# The Greeks of Option Price Changes

http://www.optionsplaybook.com/options-introduction/what-is-volatility/

Tonight I want to do something a little different.  I would like to talk about a seminar I attended a few months ago hosted by the Options Industry Council.  They hold educational seminars for free all across the country throughout the year.  So in a sense, this article is like free advertising for them.

The Options Industry Council

Investor’s Business Daily is also involved.  They have good material that is worth reading before deciding to invest some of your money in options or the stock market.

The marketing pitch is over — let’s talk Greek.  The following six variables are what influence option price behaviour.  Next to them are the corresponding articles that describe each variable.

Most important conclusion for each variable:

Δ “Option prices do not change dollar-for-dollar with changes in stock price.
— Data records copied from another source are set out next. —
According to rev-vdW-DF2, O-precovered Ir(111) (5.8 O per nm²) with adsorbed CCH2CH2C (supercell area of 1.03 nm²) has a shortest bond from adsorbate C to surface Ir of 2.02 Å, a longest C-C bond length within the adsorbate of 1.58 Å and a C-H bond length within the adsorbate of 1.10 Å.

First-principles data

| compound | symmetry | method | surface energy [J/m²] |
|---|---|---|---|
| Sc2In3Ti6S16(10-14) slab | #160 | r2SCAN | 0.39 |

Crystal	Symmetry	Case	Functional	E − E(P4/mmm order, 67% unlike pairs) [meV/atom]
RuPtAl2	Pmmm	P4/mmm order with 33% unlike pairs	PET-MAD-S 1.6 (machine-learned potential)	26.06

Simulation summary

## HgCd4SSe4 (Imm2, no. 44)
DFT (PBEsol) results
remark: doubtful: the gap is so narrow that the bands may be inverted
harmonic mean of the directional hole effective masses: 0.091 m0

## BaPtAl3 (I4mm, no. 107)
MACE-MPA-0 (machine-learned potential) results
Hill shear modulus: 33.17 GPa
isotropic Young's modulus in the Voigt–Reuss–Hill (VRH) scheme: 85.18 GPa
elastic stiffness coefficient c11: 102.5 GPa
elastic stiffness coefficient c12: 38.46 GPa
elastic stiffness coefficient c13: 52.19 GPa
elastic stiffness coefficient c33: 101.9 GPa

## Cd3Sc3Bi3SeS2 (Cm, no. 8)
hybrid DFT (HSE06) results
average Bi-site bond length (4 nearest neighbors): 2.843 Å

## CsAcF4 (P4/mmm, no. 123), uniaxial [001] strain of +3%
DFT (r2SCAN) results
calculated energy gap: 6.5 eV

## MnFeSn2 (Fm-3m)
DFT (PBEsol) results
ΘD (elastic): 149.0 K

## HfTiZn (P4/nmm, no. 129)
hybrid DFT (HSE06) results
frequency of the lowest Γ-point optical mode (negative values denote imaginary frequencies): 96.41 cm⁻¹

## SrCuP (F-43m, no. 216)
TASK results
harmonic mean of the directional hole effective masses: 0.464 m0

## TaCo2Ni (P4/mmm, no. 123)
r2SCAN-L results
calculated energy gap: 0.0 eV

## Mg4HgO5 (I4/m, no. 87)
hybrid DFT (HSE06) results
remark: doubtful
harmonic mean of the directional hole effective masses: 1.659 m0

## CaMgPd2Al2 (P-3m1)
PET-OMAD-S (machine-learned potential) results
cell volume per atom: 19 Å³/atom

## GaAl4As4Bi (I-4m2, no. 119)
GW (G0W0 from HSE06) results
calculated energy gap: 1.4 eV

## BaPdTe (F-43m), on the lattice of CaPdTe
DFT (r2SCAN) results
remark: without LO-TO splitting
highest Γ-point phonon frequency: 170 cm⁻¹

Computed values

BaRuO2Se (space group P4/mmm), at 15 GPa | DFT (PBEsol) | density of states within about 0.2 eV of the Fermi level: 0.829 states/eV per atom | spin polarisation near the Fermi level: 7.28 %
WSi2 (space group Fm-3m) | DFT (PBEsol) | density of states within about 0.2 eV of the Fermi level: 0.786 states/eV per atom | energy relative to the MoSi2 type structure: 921.6 meV/atom
tetragonal BaTiO3, +1.2% [110] uniaxial strain | SevenNet-l3i5 (machine-learned potential) | energy relative to the unstrained cell: 1.321 meV/atom | uniaxial stress, positive in tension: 2.628 GPa
Cr3MnSi4 (space group R3) | DFT (PBE) | net moment: 0.43 μB/atom
Mg2Co3Ni3C2 (space group P4mm) | PET-OMat-S (machine-learned potential) | lowest optical phonon at the zone centre (negative if imaginary): 111.5 cm⁻¹
AlB2-type VB2 (space group P6/mmm), (0001) in-plane biaxial strain of -1% | DFT (PBEsol) | density of states within about 0.2 eV of the Fermi level: 0.396 states/eV per atom | mean Fermi velocity: 5.056 10⁵ m/s | energy relative to the unstrained cell: 3.694 meV/atom | mean in-plane stress, positive in tension: -7.916 GPa
ZrSi (space group Cmcm) | DFT (PBE) | volume: 20.7 Å³/atom; vs lab value: volume = 17.49 Å³/atom (diffraction)
Li2TaNbO6 (space group R-3), -1.5% biaxial strain in the (0001) plane | DFT (PBE) | lowest optical phonon at the zone centre (negative if imaginary): -97.43 cm⁻¹
GaIn6P7 (space group R3m), (0001) in-plane biaxial strain of -2.4% | r2SCAN meta-GGA | mean electron mass: 0.11 m_e
InGa2Al3N6 (space group P31m) | r2SCAN+D3(BJ) | energy of formation: -1.06 eV/atom
HfTi2VO8 (space group P2) | rSCAN (remark: doubtful: it includes the strain energy of another functional's geometry) | energy of formation: -3.27 eV/atom
NiAgSi4 (space group P4/mmm), -2% biaxial strain in the (001) plane | SevenNet-0 (machine-learned potential) | energy relative to the unstrained cell: 3.207 meV/atom | mean in-plane stress, positive in tension: -1.650 GPa
zinc blende MgO | DFT (PBEsol) | energy relative to the rocksalt structure: 149.9 meV/atom
ScRe5Sn2C2 (space group I4/mmm) | PET-OMat-S (machine-learned potential) | elastic constant C44: 37.60 GPa
CrTe2 (space group Pa-3) | DFT-LDA | net moment: 0.77 μB/atom; vs lab value: CrTe2 (P-3m1): saturation moment per atom = 0.7 μB (magnetisation)
Co2Cu (space group P-3m1), (0001) in-plane biaxial strain of -2% | DFT (PBEsol) | volume: 10.4 Å³/atom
B1 Cd3 N3 [P4/mmm], uniaxial strain ε = +2% along [100] | r2SCAN | average DOS within approximately ±0.2 eV of the Fermi level: 0.079 states/eV per atom | strain energy: 2.605 meV per atom | σ (uniaxial, tension positive): 3.087 GPa
Br1 In2 Sb1 [P-6m2] | PBEsol+D3(BJ) | average DOS within approximately ±0.2 eV of the Fermi level: 0.445 states/eV per atom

First-principles data

Au9In4 (space group #215), (001)-plane biaxial strain: +1.5%
functional: PET-OMat-S (machine-learned potential)
volume: 20 Å³/atom
observed: unstrained Au9In4 (P-43m): volume 18.34 Å³/atom (diffraction)

LaCa6 (space group #148)
functional: DFT-r2SCAN
volume: 42 Å³/atom

Li2PbGeS3Se (space group #35), Cm ordering, 44% unlike pairs
functional: PET-OMat-S (machine-learned potential)
volume: 22 Å³/atom

BaS (space group #186)
functional: DFT-PBEsol
volume: 37 Å³/atom
observed: BaS (Fm-3m): volume 32.58 Å³/atom (diffraction)

Mg3MoN4 (space group #31), (010)-plane biaxial strain: -0.75%
functional: DFT-r2SCAN
volume: 13 Å³/atom

ordered Cd0.25Hg0.75S0.25Te0.75 (space group #38)
functional: DFT-PBEsol
volume: 32 Å³/atom

beta-Ta2N, (0001)-plane biaxial strain: +0.75%
functional: DFT-HSE06
volume: 13 Å³/atom

LiTi3O6 (space group #8)
functional: DFT-PBEsol
volume: 10 Å³/atom

SiC (space group #44)
functional: rev-vdW-DF2
volume: 14 Å³/atom
observed: SiC (R3m): volume 10.33 Å³/atom (diffraction)

alpha-Zn3P2 (space group P42/nmc)
functional: PET-OMAD-S+D3(BJ) (machine-learned potential)
volume: 17 Å³/atom
observed: volume 18.59 Å³/atom (diffraction)

Zn2Sn2BiAsSb2 (space group #1), uniaxially strained by -1.2% along [001]
functional: DFT-PBEsol
volume: 30 Å³/atom

SrRh6Sn3As (space group #187)
functional: DFT-PBEsol
volume: 17 Å³/atom

CaLaCo2Si4 (space group #38)
functional: DFT-r2SCAN
volume: 17 Å³/atom

MgZr2Mo (space group #123), uniaxially strained by +0.75% along [001]
functional: SOGGA11
remark: doubtful: it relaxed to a cell whose proportions differ from the given one's by over 8%
volume: 22 Å³/atom

ZrTiVN3 (space group P3m1), +1.6% biaxial strain in the (0001) plane
functional: PET-OMat-S (machine-learned potential)
volume: 10 Å³/atom

Fe2Co3Ga (space group #12)
functional: DFT-HSE06
volume: 12 Å³/atom

SrAuGe2 (space group #63), (001)-plane biaxial strain: -1%
functional: MACE-MPA-0 (machine-learned potential)
volume: 24 Å³/atom

La3O4At (space group P4/mmm)
functional: PET-MAD-S 1.6 (machine-learned potential)
volume: 21 Å³/atom

TiZrTaSe6 (space group #156), (0001)-plane biaxial strain: +3%
functional: r2SCAN+rVV10
volume: 24 Å³/atom

Ca3Ag3BiP2 (space group #174)
functional: DFT (LDA)
volume: 21 Å³/atom

Nb6W (space group C2/m)
functional: DFT-PBEsol
volume: 17 Å³/atom

Bi2O2Se (space group #139), uniaxially strained by -1.6% along [100]
functional: DFT-PBEsol
volume: 18 Å³/atom
observed: unstrained Bi2O2Se (I4/mmm): volume 18.49 Å³/atom (diffraction)

ordered TaCoSi0.5Ge0.5 (space group #6)
functional: DFT-r2SCAN
volume: 14 Å³/atom

EuNiPb3 (space group #107)
functional: PET-OMat-S (machine-learned potential)
volume: 27 Å³/atom

Ti3MoCo2Si3 (space group #38), (001)-plane biaxial strain: -1%
functional: DFT-r2SCAN
volume: 13 Å³/atom

CsRhS2 (space group #166)
functional: PET-OMat-S (machine-learned potential)
volume: 23 Å³/atom

Ti3FeAl4 (space group P4/mmm)
functional: DFT-PBEsol
volume: 15 Å³/atom

CsKH2Br4 (space group I422)
functional: DFT-PBEsol
volume: 31 Å³/atom

SnSiMn6Ge4 (space group P6/mmm)
functional: MACE-MPA-0 (machine-learned potential)
volume: 15 Å³/atom

W2MoRh (space group #166)
functional: DFT-r2SCAN
volume: 15 Å³/atom

InTaO4 (space group #63), (001)-plane biaxial strain: -0.8%
functional: DFT-PBEsol
volume: 15 Å³/atom
observed: unstrained InTaO4 (P2/c): volume 11.98 Å³/atom (diffraction)

La2Te2S (space group #166)
functional: HSE06+D3
volume: 36 Å³/atom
{"compound": "Zn2Al", "space_group": "C2/m, No. 12", "system": "fixed Au2Al cell", "method": "PET-OMAD-S (machine-learned potential)", "remark": "without LO-TO splitting", "ω_max(Γ) [1/cm]": 238}
{"compound": "ordered MgHf0.5Zr0.5N2", "space_group": "P2/m, No. 10", "method": "AM05", "directional harmonic mean hole mass ⟨1/mh*⟩⁻¹ [mₑ]": 0.467}
{"compound": "Zn5CdS4Te2", "space_group": "Cm", "method": "r²SCAN", "remark": "doubtful", "directional harmonic mean hole mass ⟨1/mh*⟩⁻¹ [mₑ]": 0.554}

Option prices change by the delta.”

Γ “The delta [Δ] of an option tells you your share-equivalent market exposure right now, and gamma [Γ] tells you how quickly that exposure will change.”

$\nu$ “Volatility tends to rise and fall in consistent ranges” and is one of the most important variables commonly overlooked.
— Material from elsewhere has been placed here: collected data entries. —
Simulation summary

| Formula | System | Functional | Remark | Electron work function [eV] |
|---|---|---|---|---|
| V₂FeO₆ | nanosheet | BLYP | - | 6.37 |
| copper monotelluride | nanosheet | PBEsol | - | 4.40 |
| WReS₄ | nanosheet, +2% uniaxial strain along the shortest lattice vector | PBEsol | - | 4.26 |
| NiFePBr | sheet | PBEsol | doubtful | 4.78 |
| HfSnS₂Te₂ | nanosheet, uniaxial ΔL/L_0 = -1.5% along the in-plane direction orthogonal to a shortest lattice vector | PBE | doubtful | 5.22 |
| molybdenum ditelluride | nanosheet | revPBE | - | 4.38 |
| TaMoSeTe3 | sheet, +0.5% uniaxial strain in its plane, at right angles to a shortest lattice vector | PBEsol | doubtful | 4.88 |
| Fe₂AsCl | nanosheet | PBEsol | doubtful | 5.27 |
| NbWS₄ | nanosheet | PBEsol | - | 5.95 |
| AuGaSSe | nanosheet | PBE+D4 | doubtful | 5.42 |
| TiSSe | sheet | HSE03 | doubtful: this k-mesh is coarse for a metal | 5.29 |
| TaWS3Se | sheet | r2SCAN+rVV10 | doubtful | 5.78 |
| zirconium ditelluride | nanosheet | WC | - | 4.88 |
| Zr2WHfSe8 | sheet | HSE06 | doubtful: this k-mesh is coarse for a metal | 5.22 |
| VSnSe₄ | nanosheet | PW91 | - | 5.68 |
| VTaAs2Br2 | sheet, +0.5% biaxial strain in its plane | PBEsol | doubtful | 3.96 |
| SnTiSe₄ | nanosheet, in the SnGeSe₄ lattice | PBEsol | - | 5.71 |
| PtSTe | sheet | PBEsol | doubtful | 4.08 |
| vanadium ditelluride | nanosheet, in the MoTe₂ lattice | PBEsol | - | 5.03 |
| PdTiMoSe6 | sheet, -2.4% biaxial strain in its plane | PBE | doubtful | 5.04 |
| ZrSnSe4 | sheet | PBE | - | 5.77 |
| iron(II) bromide | nanosheet | PBE | - | 5.13 |
| MoSeTe | nanosheet | RPBE | - | 4.59 |
| CuZn₂I₆ | nanosheet | PBE | - | 5.56 |
| TaNbTe2Se2 | sheet | r2SCAN | - | 5.32 |
| CrAsSe4 | sheet, -3% biaxial strain in its plane | LDA | - | 5.40 |
| CoPd₅Br₂ | nanosheet | PBEsol | - | 4.99 |
| NbMoO₄ | nanosheet, biaxial in-plane strain ε = +3.6% | PBE | - | 7.67 |
| TiSn₂Se₆ | nanosheet, -3% uniaxial strain along the shortest lattice vector | PBEsol | - | 5.73 |
| Zr₂TaNbS₄Se₄ | nanosheet | rev-vdW-DF2 | doubtful | 5.50 |
| PdTaVS6 | sheet | HSE06 | doubtful: this k-mesh is coarse for a metal | 5.77 |
| NbMoSe3Te | sheet | PBEsol | doubtful | 5.50 |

Computed values

With LDA, we obtain for FeNiTe2 [P-3m1] (-1.5% biaxial strain in the (10-10) plane) a density of states within about 0.2 eV of the Fermi level of 0.954 states/eV per atom, a mean Fermi velocity of 2.986 10⁵ m/s, an energy relative to the unstrained cell of 5.126 meV/atom and a mean in-plane stress, positive in tension of -3.414 GPa.

With WC, we obtain for WC-type MoP (+2.4% biaxial strain in the (0001) plane, other dimensions held) a density of states within about 0.2 eV of the Fermi level of 0.444 states/eV per atom and a mean Fermi velocity of 5.621 10⁵ m/s.

With RPBE, we obtain for L12 Fe3Pd [#221] a density of states within about 0.2 eV of the Fermi level of 1.123 states/eV per atom, a mean Fermi velocity of 2.800 10⁵ m/s, a spin polarisation near the Fermi level of -74.92 % and a largest spin moment on one atom of 2.760 μB.

Calculations on TlGaBi2 [#123] with GGA-PBE yield a density of states within about 0.2 eV of the Fermi level of 0.480 states/eV per atom.

With GGA-PBE, we obtain for TaCu [C2/m] (+2% biaxial strain in the (010) plane) a density of states within about 0.2 eV of the Fermi level of 0.750 states/eV per atom, an energy relative to the unstrained cell of 7.392 meV/atom and a mean in-plane stress, positive in tension of 3.669 GPa.

Calculations on V4CN3 [P3m1] (at 3 GPa) with GGA-PBE yield a density of states within about 0.2 eV of the Fermi level of 0.733 states/eV per atom.

Calculations on VSnSe2S2 [P3m1] with optB88-vdW yield a density of states within about 0.2 eV of the Fermi level of 0.399 states/eV per atom, a spin polarisation near the Fermi level of 75.67 % and a largest spin moment on one atom of 1.181 μB.

With GGA-PBE, we obtain for HfTaSi4 [#22] a density of states within about 0.2 eV of the Fermi level of 0.233 states/eV per atom.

DFT results

- ReGa2N3 (P63/mmc): r2SCAN meta-GGA magnetic moment 0.0 Bohr magnetons per atom
- Fe3Al3Ge4 (Im-3m): r2SCAN meta-GGA magnetic moment 0.0 Bohr magnetons per atom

Computed values

- cubic BAs in F4̄3m: MPB, on r²SCAN with the gap of HSE06 smallest distance between the centers of two waveguides for 1310 nm light 1087 nm
- Mg₂Ga₂Te₂S₃ in P3̄m1: MPB, on r²SCAN+rVV10 with the gap of HSE06 smallest distance between the centers of two waveguides for 1310 nm light 1329 nm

{"formula": "Ni-site S at the (110) twin boundary in NiSi (MnP structure type)", "case": "area per solute atom of 0.68 nm²", "xc": "DFT (r2SCAN)", "remark": "not checked against measurements", "segregation energy from a substitutional site in bulk NiSi (negative if bound) (most stable site) [eV]": -0.59}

{"formula": "a 5-atom Zn cluster on Ru(0001)", "case": "lowest heaped or upright form", "xc": "r2SCAN+rVV10", "remark": "the program warned about an electronic state", "shortest Zn-Zn distance within the cluster [Å]": 2.46, "shortest distance to a surface Ru atom [Å]": 2.56, "net Bader charge on the cluster [e]": 0.66, "net Hirshfeld spin moment on the cluster [μB]": 0.0, "adhesion energy against the free cluster frozen in this shape (positive if bound) [eV]": 9.25}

Θ “Time decay is measured in units of time, and theta is the estimated change in option price for a one unit change in time to expiration, assuming other factors remain constant.”

Ρ “Is Rho Useful?”

Given that a “large” change in the short-term interest rate — greater than one full percentage point — is unlikely to occur in a short period of time — less than one month — it seems clear that rho should not be a big concern to option traders.
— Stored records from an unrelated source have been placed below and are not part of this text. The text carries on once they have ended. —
DFT results

Q: What does r2SCAN meta-GGA give for monoclinic La2Rh2Zn3 in C2/m, No. 12?
A: The unscreened plasma energy of the conduction electrons is 3.35 eV, the minimum unscreened plasma energy over polarizations is 2.78 eV, the first (lowest) plasmon energy is 12.46 eV, the opaque-surface solar absorptance α_sol is 45 %, the daylight transmittance of a 10 nm film is 25 % and the width of the energy range where the principal components of Re ε differ in sign is 0.00 eV.

Q: What does r2SCAN meta-GGA give for orthorhombic V12Au3Al in Pmmm, No. 47?
A: The DOS at EF with SOC is 1.01 per eV per atom.

Q: What does r²SCAN shifted to the HSE06 gap + SOC give for orthorhombic LuSAt in Pmmn, No. 59?
A: The na(589 nm) is 2.68, the nb(589 nm) is 2.40 and the n (E ∥ c, λ = 589 nm) is 2.46.

Q: What does r2SCAN meta-GGA give for Ca2HgF6 in Immm?
A: The average partial charge on calcium by Bader partitioning is 1.70 e, the average partial charge on mercury by Bader partitioning is 1.37 e and the average partial charge on fluorine by Bader partitioning is -0.79 e.

Task: estimate the r2SCAN meta-GGA result for monoclinic YBiO3 in C2/m, No. 12.
Answer: ΔE(VB1–VB2) 0.29 eV

Task: estimate the r2SCAN meta-GGA result for Co2Ni in Immm.
Answer: width of the energy range where the principal components of Re ε differ in sign 0.00 eV and average interband ε₂ between 800 and 2500 nm 39

Q: What does r²SCAN+U give for orthorhombic CdNp2F11 in Ibam, No. 72?
A: The magnetic moment is 0.36 μB/atom.

Task: estimate the r2SCAN meta-GGA result for tetragonal MnNi6In in P4/mmm, No. 123.
Answer: 400–700 nm absorption cross section per volume of a sphere in water in the small-particle limit 15 μm²/μm³ and 700–1350 nm absorption cross section per volume of a sphere in water in the small-particle limit 4.6 μm²/μm³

Simulation summary

intermetallic TaNbAl2 in P4/mmm, Mo on the Ta site (MoTa), 1 in 8
functional: DFT-PBEsol
density of electronic states g(E) within roughly 0.4 eV on either side of the Fermi level: 0.512 states/eV per atom

Cd2Si2SbAs3 in C2
functional: DFT-HSE06
mean separation ⟨d⟩ between arsenic and its 4 closest neighbors: 2.520 Å
mean separation ⟨d⟩ between antimony and its 4 closest neighbors: 2.670 Å

Mg3Cd2Zn3O8 (magnesium cadmium zinc oxide) in Pm, neutral Mg vacancy defect (VMg) (site 3 of 3), 32-atom cell
functional: HISS
calculated ε(lowest unoccupied) − ε(highest occupied): 1.547 eV
total spin moment m_s of the cell: 2 μ_B
largest local spin magnetic moment μ_spin: 0.632 μ_B

MnCo4Ge6 in I-42m
functional: DFT-r2SCAN
remark: doubtful: it includes the strain energy of another functional's geometry
formation energy per atom: -0.1 eV atom⁻¹

CaCuAs (calcium copper arsenide) in P63/mmc
functional: DFT-PBEsol
density of electronic states g(E) within roughly 0.4 eV on either side of the Fermi level: 0.234 states/eV per atom

LaZn4 in Cmcm
functional: HISS
density of electronic states g(E) within roughly 0.2 eV on either side of the Fermi level: 0.416 states/eV per atom

MgZnSe2 (magnesium zinc selenide) in Pmn21, (100) slab, 4.1 Å film
functional: r²SCAN+D3(BJ)
remark: doubtful: it includes the strain energy of another functional's geometry
γ_surf: 0.5 J/m²

Mg2TiO4 in Pbam, neutral Mg-on-Ti antisite, 28-atom cell
functional: DFT (LDA)
remark: doubtful: the moment doesn't fit the electron count, so bands are partly filled on this k-mesh
total spin moment m_s of the cell: 1.477 μ_B
largest local spin magnetic moment μ_spin: 0.113 μ_B

AuAg4, (001) film, about 10 Å thick ({100} on the underlying cubic axes), with Pd for the outermost Ag
functional: DFT (LDA)
E_vac − E_F: 5.5 eV

CuS2C2O6F6 in P-1, two-dimensional structure, 2 layers
functional: HSE06+D3(BJ)
E_vac − E_CBM: 4.7 eV

Ta5W3 in P4/mmm, (110) surface, 11.4 Å film
functional: optB88-vdW
density of electronic states g(E) within roughly 0.2 eV on either side of the Fermi level: 0.885 states/eV per atom

Ta2WN3 (tantalum tungsten nitride) in P3
functional: DFT-r2SCAN
density of electronic states g(E) within roughly 0.4 eV on either side of the Fermi level: 0.364 states/eV per atom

“But wait a minute!” some traders protest. “When Bernanke hinted that interest rates would rise, the market dropped dramatically; and that drop caused option prices to change dramatically as well!”

Yes, fear of rising rates caused the market to drop, but it was the drop in the market that caused option prices to change. It was not the rise in the interest rate with other factors unchanged. It was the delta that caused the change in option prices, not the rho.”